United’s other signing is a midfielder, £40m Dutchman Donny van de Beek, who has started on the bench in all three league games — much to the disgust of his agent.

All of which has rather ignored the yawning requiremen­t for a new centre back. Eric Bailly was even worse yesterday than the man he replaced, the hapless Victor Lindelof. Harry Maguire is so shaky at the moment that questions are not only being asked about his state of mind following his arrest on Mykonos but United’s sanity in paying £80m for him in the first place.

However, it would be wrong to single them out because no-one in a red shirt walked away from this debacle with any credit.

At least when Ferguson’s side lost 6-1 at home to Manchester City nine years ago this month, they conceded three late goals chasing the game out of pride.

When Solskjaer sent on Scott McTominay and Fred for Bruno Fernandes and Nemanja Matic at half-time here, it felt as though the white flag was already going up at 4-1. Spurs scored another two and it could have been worse.

Solskjaer admitted that the 4-0 defeat at Everton in April 2019 was his lowest point as United manager, but this was worse.

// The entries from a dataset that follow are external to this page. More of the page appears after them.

the aqueous cleavage of the Si-Ge bond of SiH(GeH3)F-GeH3 (a cluster model of SiGe) by water & 3 further explicit waters, in pure water, associative path & ωB97M-V/C-PCM//B3LYP-D4 & this method missed its lab check & G$_{rel}$ of the reactant complex (RC) at 25 °C, with the infinitely separated reactants set to zero 24.6 kJ mol⁻¹; ΔG(INT1, adduct) at 25 °C relative to separated reactants 75.5 kJ mol⁻¹; ΔG‡(TS2) with respect to the separated reactants for Si–Ge bond scission at 25 °C 87.0 kJ mol⁻¹; ΔG of the second intermediate vs. separated reactants (bond broken, new group bound to the center, 25 °C) 82.6 kJ mol⁻¹; Gibbs free energy of the product complex relative to the separated reactants at 25 °C -69.1 kJ mol⁻¹ \\
aqueous oxidation of the Si-Si bond of SiH(GeH3)2-SiH3 (a cluster model of SiGe) by HO2⁻ & explicit solvation by 3 extra waters, 1 molar etchant, oxidation in more than one elementary step & r2SCAN-D4/SMD//B3LYP-D4 & this method missed its lab check & G$_{rel}$ of the reactant complex (RC) at 25 °C, with the infinitely separated reactants set to zero 28.0 kJ mol⁻¹; free energy of the Si–O bond-forming transition state TS1 relative to the isolated reactants at 25 °C 37.4 kJ mol⁻¹; Gibbs energy change on forming the intermediate (bond not yet broken) from the isolated reactants at 25 °C 17.4 kJ mol⁻¹; G(TS2) − G(separated reactants) at 25 °C (TS2: Si–O formation, Si–Si and O–O cleavage) 20.5 kJ mol⁻¹; Gibbs free energy of the product complex relative to the separated reactants at 25 °C -475.4 kJ mol⁻¹ \\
| Crystal | Space group | Case | Functional | Remark | Result |
|---|---|---|---|---|---|
| wet chemical oxidation of the Si-Si bond in silicon (cluster model Si(SiH3)(OH)F-SiH3) by aqueous HO2⁻ | - | multistep oxidation in 1 M etchant with 3 extra explicit solvent waters | LC-ωPBE-D3(BJ)/SMD//B3LYP-D4 | this method missed its lab check | Gibbs energy barrier at 25 °C (largest rise from the reactants or any minimum reached first) 44.1 kJ/mol; log10 of the Eyring rate per bond in s⁻¹ (25 °C, 1 mol/L of etchant) 5.1 |
| α-cristobalite SiO2(101) with 4.9 Q3 silanols (single Si-OH) per nm² | - | reaction O-H* + SiMe3(OEt) → O-SiMe3* + EtOH (first ligand exchange), in-plane supercell area 1.63 nm² | rev-vdW-DF2//r²SCAN+rVV10 | not checked against measurements | adsorption energy before reaction (negative if bound) -0.82 eV; reaction energy (from the separated reactants to the separated products) -0.39 eV; reaction energy (from the separated reactants to the adsorbed products, before desorption) -1.22 eV; desorption energy of the gaseous product 0.83 eV |
| 4H-SiC | - | Pt_Si, at a hexagonal (h) Si lattice site, total spin moment 2 μB in the 0 charge state and 3 μB in the -1 charge state | DD-r²SCAN + one-dimensional multiphonon theory with HSE06 coupling | the spin is unsure; from an extrapolated curve; other routes probably dominate; such values missed their lab check badly, and real capture can be far faster | direct multiphonon capture cross-section at 300 K (hole capture at charge -1) 3.8e-23 cm² |
| reaction Al(CH2CHCH2)(N(CH3)2)2* → Al(N(CH3)2)2* + CH2CHCH2* on Al/Co-terminated CoAl(110) | - | - | r²SCAN+rVV10//rev-vdW-DF2 | the same calculation in rev-vdW-DF2 missed its lab check; the program warned about an electronic state; the slab's lower magnetic state isn't used | activation barrier from the adsorbed reactant 0.20 eV |
| Nb | No. 229 | stretched along [110], otherwise unconstrained | DFT (PBEsol) | - | true tensile stress (at 12.5% tensile strain) 13.4 GPa |
| stage-1 LiC6 | - | - | r2SCAN meta-GGA | not checked against measurements | squared Drude plasma energy (along a) 48.3 eV²; squared Drude plasma energy (along c) 7.80 eV² |
| t-ZrO2 (space group P42/nmc) co-doped with 3.12% La and 3.12% Ga on cation sites plus 1.56% compensating V_O per O site | - | cell and ions relaxed to zero stress, single Zr30LaGaO63 SQS cell | HSE06 hybrid DFT | not checked against measurements; the tetragonal cell is distorted, and is tetragonal only on average | mean optical permittivity 4.65 |
| MoSi2 | No. 139 | isolated [001] wire in vacuum, 0.63 nm in diameter,, Mo6Si12 per period, 18 atoms in total | RPBE on rescaled r²SCAN geometries | this method missed its lab check on elements' work functions | work function 4.32 eV |
| diamond cubic Si | - | Zn_i | HSE06 hybrid DFT | a lower state may be missing; a further charge may be stable; this method missed its lab check | highest stable charge 2 e; lowest stable charge 0.00 e |
| α-AlF3(01-12) at the pentacoordinated surface site | - | reaction AlI* + F* + HI(g) → AlI2* + HF(g) at a top Al atom (originally bonded to 5 F), 1.92 nm² slab cell | r²SCAN+rVV10 | not checked against measurements; a state may be metastable | reaction energy of the ligand's uptake 1.25 eV |
| Ta | No. 229 | Te substituting for Ta at the (112) coherent twin boundary, translated along the interface relative to the ideal geometry | r2SCAN meta-GGA | - | Bader charge of Te (on the site nearest the fault plane) -1.06 e; distance from Te to its nearest atom (on the site nearest the fault plane) 2.879 Å; Bader charge of Te (far from the fault) -1.05 e; distance from Te to its nearest atom (far from the fault) 2.93 Å; relaxation volume (far from the fault) 2.8 Å³ |
| Pd/WC(0001) (W-terminated, clean), single adatom | - | adsorption only, no surface reaction | RPBE | the same calculation in r2SCAN+rVV10 missed its lab check | binding energy against the free atom (positive if bound) 3.79 eV |
| reaction CH3C(CH)CHC(CH3)CH2O* + O* → CH3C(C)CHC(CH3)CH2O* + OH* on the Ru(10-11) surface | - | - | optB88-vdW//rev-vdW-DF2 | the same calculation in rev-vdW-DF2 missed its lab check | activation barrier from the separately adsorbed reactants 1.31 eV |
| single Cu atom adsorbed at an A-type, square-microfaceted step of Pt(111) | - | - | transition-state theory on PBEsol | the same calculation in r2SCAN+rVV10 missed its lab check on barriers; the prefactor is assumed, and may be tenfold off | rate per path of descending the step by exchange (25 °C) 30 s⁻¹; rate per path of descending the step by exchange (100 °C) 4600 s⁻¹; rate per path of descending the step by exchange (250 °C) 1.5e+06 s⁻¹; rate per path of descending the step by exchange (400 °C) 3.6e+07 s⁻¹ |
| a-Si3N4 slab terminated by NH2 (4.3 nm⁻²) and NH (4.3 nm⁻²) | - | reaction N-H* + Ru(EtCp)2 → N-Ru(EtCp)* + EtCpH (Ru(EtCp)2 = bis(ethylcyclopentadienyl)ruthenium) at a full inhibitor layer of butyltrihydroxysilane (bound by Si(nBu)(OH)3 + NH2* → SiC4H11O3* + NH3; 3.4 per nm²), less one molecule per cell,, in-plane cell area 1.16 nm² | HSE06-D3(BJ)//r²SCAN+rVV10 | not checked against measurements; its edge-sharing tetrahedra may be unusually reactive; one patch of a glass that a learned potential made; the reference layer relaxed to a lower form; the slab has a lower form | reaction energy (from the separated reactants to the adsorbed products) 1.86 eV |
| gaseous Pd(OH)2⁺ | - | quartet, cation of: dihydroxopalladium | r²SCAN-D4//ωB97X-D3(BJ) | the doublet is spin-contaminated, so the true gap may differ much | electronic energy of the doublet relative to the quartet 0.26 eV |
| butanal adsorbed on bare W(110) | - | coverage 0.88 per nm², intact | rev-vdW-DF2 | the same calculation in r2SCAN+rVV10 missed its lab check | adsorption energy (negative if bound) -2.38 eV |
| Fe–Sr pair (neutral atoms, isolated) | - | putative electronic ground state | scalar-relativistic r²SCAN | - | energy of the next electron configuration found above the lowest (0.3 Å apart) 0.99 eV; energy of the next electron configuration found above the lowest (0.35 Å apart) 0.48 eV; energy of the next electron configuration found above the lowest (0.45 Å apart) 0.34 eV; energy of the next electron configuration found above the lowest (0.5 Å apart) 0.31 eV; energy of the next electron configuration found above the lowest (0.6 Å apart) 0.55 eV; energy of the next electron configuration found above the lowest (0.7 Å apart) 0.04 eV |
| Si nitride Si-N scission by H3PO4 (SiF3-NH2 cluster, aqueous phase) | - | microsolvated by 3 extra waters, 1 mol/L etchant, associative route | r²SCAN-D4/SMD//B3LYP-D4 | this method missed its lab check; no saddle was found, so a constrained structure stands in for it | Gibbs energy of the first transition state relative to the separated reactants (Si-O forms, 25 °C) 23.9 kJ/mol |
| amorphous indium gallium zinc oxide with an atomic ratio of In:Ga:Zn = 1:3:6 | - | O atom (bonded to 1 In, 1 Ga and 1 Zn; 3.08 Å from the defect) at an O vacancy holding one H (charge +1; as H on metal; the missing O was bonded to 1 In, 1 Ga and 2 Zn; nearest metals Ga at 1.9 Å, Zn at 2.0 Å, Zn at 2.4 Å, In at 2.8 Å and Zn at 3.6 Å) | LAK on r²SCAN geometries | such values missed their lab check; a learned potential made the glass | quadrupole coupling C_Q of ¹⁷O 4.09 MHz |
| AlH2Cl(ads) on Al3Ta(110) with Al termination | - | - | detailed balance with unit sticking on optB88-vdW//rev-vdW-DF2 | the same calculation in rev-vdW-DF2 missed its lab check on binding energies | log10 of the desorption rate constant in s⁻¹ (200 °C) -4.0; log10 of the desorption rate constant in s⁻¹ (300 °C) -0.4; log10 of the desorption rate constant in s⁻¹ (400 °C) 2.2 |
| NbSi2 | No. 180 | Co_Nb | r²SCAN + defect scattering theory | not checked against measurements; it's magnetic in only some functionals | residual resistivity in the dilute limit (averaged over directions) 81.4 μΩ cm per at.%; residual resistivity in the dilute limit (along a) 93.4 μΩ cm per at.%; residual resistivity in the dilute limit (along c) 57.4 μΩ cm per at.% |
| gas-phase oxidative addition Rh(C2H4)2(acac) + H2O → RhH(C2H4)2(acac)(OH) | - | acac: acetylacetonate | transition-state theory with Eckart tunneling on r²SCAN-D4//ωB97X-D3(BJ) | the same calculation in ωB97M-V missed its lab check on rates; may be far slower at low pressure | log10 of the rate constant in cm³ molecule⁻¹ s⁻¹ (100 °C, high-pressure limit) -32.7; log10 of the rate constant in cm³ molecule⁻¹ s⁻¹ (200 °C, high-pressure limit) -28.7; log10 of the rate constant in cm³ molecule⁻¹ s⁻¹ (300 °C, high-pressure limit) -26.0; log10 of the rate constant in cm³ molecule⁻¹ s⁻¹ (400 °C, high-pressure limit) -24.0 |
| an isolated pair of neutral Na and Mo atoms | - | lowest electronic state found, relative to the separate atoms | scalar-relativistic CCSD(T) | not checked against measurements | interaction energy (0.25 Å apart) 5390.2 eV; interaction energy (0.3 Å apart) 3509.3 eV; interaction energy (0.35 Å apart) 2401.6 eV; interaction energy (0.4 Å apart) 1716.8 eV; interaction energy (0.45 Å apart) 1263.7 eV; interaction energy (0.5 Å apart) 935.7 eV |
| Al | No. 225 | free-standing (100) nanofilm (thickness 0.4 nm), 2 monolayers, 300 K, transport along [001] | RPBE on rescaled r²SCAN geometries | not checked against measurements | ballistic conductance per width (Fermi level shifted by -0.2 eV) 8.54 G₀/nm; ballistic conductance per width (Fermi level shifted by -0.1 eV) 8.55 G₀/nm; ballistic conductance per width (Fermi level shifted by +0.1 eV) 9.17 G₀/nm; ballistic conductance per width (Fermi level shifted by +0.2 eV) 9.61 G₀/nm |
| the gas-phase reaction TaCl4Br → TaCl3Br + Cl | - | - | PBE0-D3(BJ) | - | Ta-Cl distance to the leaving ligand in the reactant 2.313 Å; total Wiberg-Mayer bond order to the leaving ligand 0.96; relaxed force constant of the bond that breaks 226 N/m; Bader charge on the leaving ligand in the reactant -0.55 e; electronic dissociation energy to unrelaxed fragments 433 kJ/mol |
| Sc3PbC | No. 221 | geometry optimized at the r²SCAN level | HSE06 hybrid DFT | - | ballistic conductance per area (across the (001) plane) 0.399 ×10¹⁵ S/m²; ballistic conductance per area (across the (110) plane) 0.360 ×10¹⁵ S/m²; ballistic conductance per area (across the (111) plane) 0.362 ×10¹⁵ S/m² |
| polar orthorhombic HfO2 (space group 29) with cation-site Sc at 6.25% and compensating O vacancies on 1.56% of the O sublattice | - | (001) film, ε_xx = ε_yy = 0%, single SQS cell (Hf30Sc2O63) | r²SCAN+rVV10 | - | mean Bader charge of Sc 2.12 e; mean Bader charge of Hf 2.73 e; mean Bader charge of O -1.37 e |
| gas-phase dissociation ReO2Me⁺ → ReO2 + CH3⁺ | - | - | ωB97M-V//ωB97X-D3(BJ) | not checked against measurements | dissociation energy at 0 K 4.14 eV |
| O vacancy at the 180° domain wall on (100) in polar orthorhombic (Pca2₁) Hf0.5Zr0.5O2 | - | with the tetragonal pattern reversed and the polar layers in register, cations ordered in planes that alternate along c, charge +2, defect at (0.25, 0.75, 0.25) of the non-polar parent's cell, 3-fold O site, one defect per 51 Å² of wall, wall moving with oxygen crossing the cation plane | r²SCAN+rVV10 | not checked against measurements; the wall slides freely from some places; the top may be too high, as the path runs back on itself; a well on the path isn't counted; uncorrected for its images' field, which can attract the wall | highest overall climb for the wall to pass the defect (easier direction) 1.224 eV; highest overall climb for the wall to pass the defect (harder direction) 1.290 eV |
| monoclinic Ga2O3 | - | C_O, at the 4i position with 3 Ga nearest neighbours at 1.87 Å on average | r²SCAN with HSE06 band edges | a charge may not be stable | zero phonon line (electron capture at charge +1) 2.24 eV; relaxation energy (electron capture at charge +1) 1.38 eV; mean phonon energy (electron capture at charge +1) 78 meV; lower bound on the Huang Rhys factor (electron capture at charge +1) 17.9; classical barrier to nonradiative capture (electron capture at charge +1) 0.13 eV; emission width at 300 K (electron capture at charge +1) 0.81 eV |
| the gas-phase reaction Zr(NMe2)3(O2CH) → ZrH(NMe2)3 + CO2 | - | - | transition-state theory on CCSD(T)//PBE0-D3(BJ) | not checked against measurements; the saddle lies below the separated products | log10 of the high-pressure rate constant in s⁻¹ (200 °C) -7.5; log10 of the high-pressure rate constant in s⁻¹ (300 °C) -3.8; log10 of the high-pressure rate constant in s⁻¹ (400 °C) -1.3 |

‘One or two had their last chance,’ he reflected earlier this year.

‘I can, with hand on heart, 100 per cent say these boys will never give in and never give up like that team did. These are the boys we want to build the next team around.’

So how does he explain this? How does he defend his new, improved team? Because for all the world they look a shambles right now.

As the final whistle blew here and a suitably eerie silence descended on Old Trafford, the cameras refocused on Woodward who looked to be in a state of advanced shell-shock.

He knows this is not a problem that can be solved overnight. Thank goodness the transfer window doesn’t close at 11 o’clock tonight.